This Python project implements a compute-intensive data mining task on workstation devices capable of parallel computation. A particular data science algorithm for feature ranking is implemented in the OpenCL framework and compared to an unaccelerated version written in Python (NumPy).
This project was built and tested on Windows 10 64-bit, with up-to-date CPU and GPU drivers. You'll need at least one OpenCL device discoverable on your workstation, a "recent" version of Anaconda (eg, 2021.05), a Git client like Git Bash available at the Anaconda command line, and a local directory on your workstation where your code repositories are housed.
-
Open the Anaconda CMD prompt into the Conda (base) environment.
-
Change to your preferred local repository base directory:
cd C:\Users\your-user-name\...\your-local-repos>
-
Clone the FeatureRanking project GitHub repository:
-
Change to the FeatureRanking project root directory:
cd .\FeatureRanking
-
Create the Conda environment for the project:
conda env create --file environment.yml
-
After packages have loaded, activate the new Conda environment:
conda activate feature_ranking
-
To run Python programs, change to the .\src folder:
cd .\src
-
The quick-demo program will dump a list of available OpenCL devices and run a very small OpenCL workload on each one:
python quick_demo.py
-
A few unit tests can be run:
python run_tests.py
-
Run the main program:
python feature_ranking.py
-
More information on setup is available in the project Wiki.
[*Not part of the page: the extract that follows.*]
DFT results

DFT-r2SCAN gives a Zn atom (bonded to 3 O and 1 H; to 4 O without the defect; 1.72 Å from the defect) at an O vacancy holding one H (charge +1; as H on metal; the missing O was bonded to 2 Ga and 1 Zn; nearest metals Ga at 1.7 Å, Zn at 1.8 Å, Ga at 2.1 Å, Zn at 3.6 Å and In at 3.6 Å) in a-InGaZnO4 cooled at a rate of 3 × 10¹² K/s (remark: such values missed their lab check; a learned potential made the glass; includes a lasting rearrangement of the glass) a quadrupole coupling C_Q of ⁶⁷Zn of 24.0 MHz and a field-gradient asymmetry η of 0.54.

More information about feature ranking, OpenCL, the experimental approach of this project, and results are described in the project Wiki.
Credits, attributions, and works consulted are summarized in the project Wiki.
This project fullfilled requirements for the Summer 2021 Code Louisville Python session.
-
Implements a “master loop” console application where the user can repeatedly enter commands/perform actions, as seen in
./src/feature_ranking.py
-
Creates and uses a dictionary or list, as seen in
./src/prep_data.py
-
Reads data from external JSON and CSV files, as seen in
./src/prep_data.py
-
Function calls that return values are used throughout, for example
./src/fr_opencl.py ./src/feature_ranking.py
-
Implements a "stretch" goal: setup and testing of the OpenCL framework.